A definite integral $\int_{a}^{b} f(x)\, dx$ gives a single number, which you can read as the signed area between $f(x)$ and the x-axis on $[a, b]$ .
When the upper and lower limits match, the integral is 0: $\int_{a}^{a} f(x)\, dx = 0$ .
Swapping the limits flips the sign: $\int_{b}^{a} f(x)\, dx = -\int_{a}^{b} f(x)\, dx$ .
Constants pull out front, and sums or differences of functions split into separate integrals.
Adjacent intervals add: $\int_{a}^{b} f(x)\, dx + \int_{b}^{c} f(x)\, dx = \int_{a}^{c} f(x)\, dx$ , and you can rearrange this to solve for any piece.
You can evaluate some integrals using geometry (triangles, rectangles, semicircles), and the definition still works for functions with removable or jump discontinuities.

What Is a Definite Integral?

A definite integral integrates a function over an interval $[a, b]$ and gives you an actual number as the answer, not an expression with $+ C$ . You can also read it as the signed area between $f(x)$ and the x-axis on $[a, b]$ .

\int_{a}^{b}f(x)\, dx

Each part of the notation matters:

$b$ is the upper limit of integration.
$a$ is the lower limit of integration.
$f(x)$ is the function you are integrating with respect to $x$ .

"Signed area" is the key idea. Area above the x-axis counts as positive, and area below the x-axis counts as negative. So an integral can come out negative even though area itself is never negative.

Properties of Definite Integrals

Learn and get comfortable with these properties. They let you combine known integrals into new ones.

1. The Zero Rule. When the upper and lower limits are the same, the integral equals zero. As an area, both limits at the same spot give you no width, so there is no area.

\int_{a}^{a}f(x)\, dx = 0

2. Reversing the limits. If the limits are swapped (the larger number on the bottom), you can rewrite the integral by negating it.
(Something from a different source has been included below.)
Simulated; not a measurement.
{"formula": "HgZnNi2F8", "space_group": "Cmmm", "property": "band gap", "method": {"name": "HSE06, without phonons or spin–orbit coupling, but for the values that name the coupling", "program": "dft", "known_error": "In our tests on 44 magnetic insulators of 3d metals, HSE06 missed the measured gap, mostly an edge of absorption, by 0.7 eV on average, and was usually too wide."}, "notes": ["Whether the gap is direct is judged in the zone of the magnetic cell, which is twice as large as the crystal's primitive cell and folds its bands.", "Excitations within a partly filled d shell can absorb light far below this gap.", "That is with the moments along c, and is only an estimate, since a magnet's band edges may be other states in the two methods.", "The remaining notes are on the crystal's structure and ground state.", "r²SCAN+U can choose the wrong magnetic order, or give one to a crystal that really has none."], "values": {"band_gap_eV": 4.24, "gap_type": "direct", "least_direct_gap_eV": 4.24, "band_gap_with_spin_orbit_eV": 4.16, "sizes_of_the_largest_moments_within_atomic_spheres_μB": {"Ni": 1.76}}, "structure": {"cell": {"a": 6.785, "b": 6.874, "c": 6.454}, "sites": [["Hg", "2a", 0, 0, 0], ["Zn", "2d", 0, 0, 0.5], ["Ni", "4l", 0, 0.5, 0.261], ["F", "4i", 0, 0.3261, 0], ["F", "4j", 0, 0.3052, 0.5], ["F", "8o", 0.208, 0, 0.2783]], "relaxed_in": "r²SCAN+U (U = 2.4 eV on Ni)", "starting_structure": "a calculated one from the Alexandria database"}, "ground_state": {"method": "r²SCAN+U", "program": "dft", "energy_above_hull_meV_per_atom": 44, "band_gap_eV": 2.98, "band_gap_with_spin_orbit_eV": 2.9, "magnetic_order": "antiferromagnetic"}, "notes_on_the_results": {"notes": ["The gap with spin–orbit coupling is HSE06's, less the 0.08 eV that the coupling takes from the gap in r²SCAN+U on this structure."]}, "run_times": {"this_property": ["HSE06 single point with band energies (24 atoms, 30 k-points, bands at 6 k-points, spin-polarised): 85 s on 16 vCPUs (Intel Xeon)."]}}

\int_{b}^{a}f(x)\, dx = -\int_{a}^{b}f(x)\, dx

3. Constant multiple. A constant factor $k$ can move to the front of the integral.
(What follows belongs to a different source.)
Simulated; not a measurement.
{"formula": "AgMgCrCl6", "space_group": "P-31c", "property": "magnetic ground state among collinear orders", "method": {"name": "r²SCAN+U (U = 1 eV on Cr)", "program": "dft", "known_error": "On oxides and halides with a U in our tests, it told rightly whether a magnet has a net moment or is an antiferromagnet in 158 of 184, missed measured ordered moments by 0.3 μB on average, and gave an order to 10 of 11 that really have none. Its competing phases and elements may have used any of our builds. Put on one zero, their energies agreed within 0.13 meV per atom in nine of ten, but about one magnetic run in fifty ended in another state."}, "notes": ["The moments are spins alone, and a site's is that within a sphere whose radius is about 0.4 of its atom's shortest bond.", "In our tests on five chlorides and bromides, the gap in r²SCAN with a U was up to 1.5 eV too narrow."], "caution": "Some of these results are doubtful; see the notes after them.", "values": {"magnetic_order": "ferromagnetic", "kind_of_order_is_decided_in_this_method": false, "net_moment_μB_per_formula_unit": 3.0, "magnetisation_T": 0.17, "site_moments_μB": {"Cr": 2.76}, "list_of_orders": [{"order": "parallel spins", "energy_meV_per_magnetic_atom": 0}, {"order": "spins opposed in none of the Cr–Cr pairs at 6.25 Å and half at 6.95 Å", "energy_meV_per_magnetic_atom": 0.3}, {"order": "spins opposed in none of the Cr–Cr pairs at 6.25 Å and all at 6.95 Å", "energy_meV_per_magnetic_atom": 0.7}, {"order": "spins opposed in 2/3 of the Cr–Cr pairs at 6.25 Å and 1/3 at 6.95 Å", "energy_meV_per_magnetic_atom": 0.8}]}, "structure": {"cell": {"a": 6.25, "c": 11.877}, "sites": [["Ag", "2b", 0, 0, 0], ["Mg", "2c", "1/3", "2/3", 0.25], ["Cr", "2d", "2/3", "1/3", 0.25], ["Cl", "12i", 0.0155, 0.3657, 0.6353]], "relaxed_in": "r²SCAN+U (U = 1 eV on Cr)", "starting_structure": "a calculated one from the Alexandria database"}, "ground_state": {"method": "r²SCAN+U", "program": "dft", "energy_above_hull_meV_per_atom": 9}, "notes_on_the_results": {"notes": ["By their coarse meshes of k-points, the list's energies can be several meV off.", "The magnetic order is undecided, since the lowest states are too close to rank with confidence. One of them has opposed spins and no net moment, and the values are for another.", "This is the lowest state found from seven collinear starts. The list's distances and energies, per Cr, are from rougher runs with fewer k-points, on the structure relaxed from parallel spins. With the full k-points, and relaxed only where that promised a gain, the best other state lies 0.3 meV per Cr higher. The gap depends on the order: in r²SCAN+U and on the same k-points, another state, with opposed spins and no net moment, has a gap that is 0.09 eV wider. The list leaves out further states, from +1.0 up."]}}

\int_{a}^{b}k\cdot f(x)\, dx = k\int_{a}^{b}f(x)\, dx

4. Sum and difference. If two functions are added or subtracted in the integrand, you can integrate them separately.

\int_{a}^{b}[f(x)+g(x)]\, dx = \int_{a}^{b}f(x)\, dx + \int_{a}^{b}g(x)\, dx

\int_{a}^{b}[f(x)-g(x)]\, dx = \int_{a}^{b}f(x)\, dx - \int_{a}^{b}g(x)\, dx

5. Adjacent intervals. An integral from $a$ to $c$ can be split at any point $b$ in between by adding the two pieces. You can rearrange this to solve for either piece.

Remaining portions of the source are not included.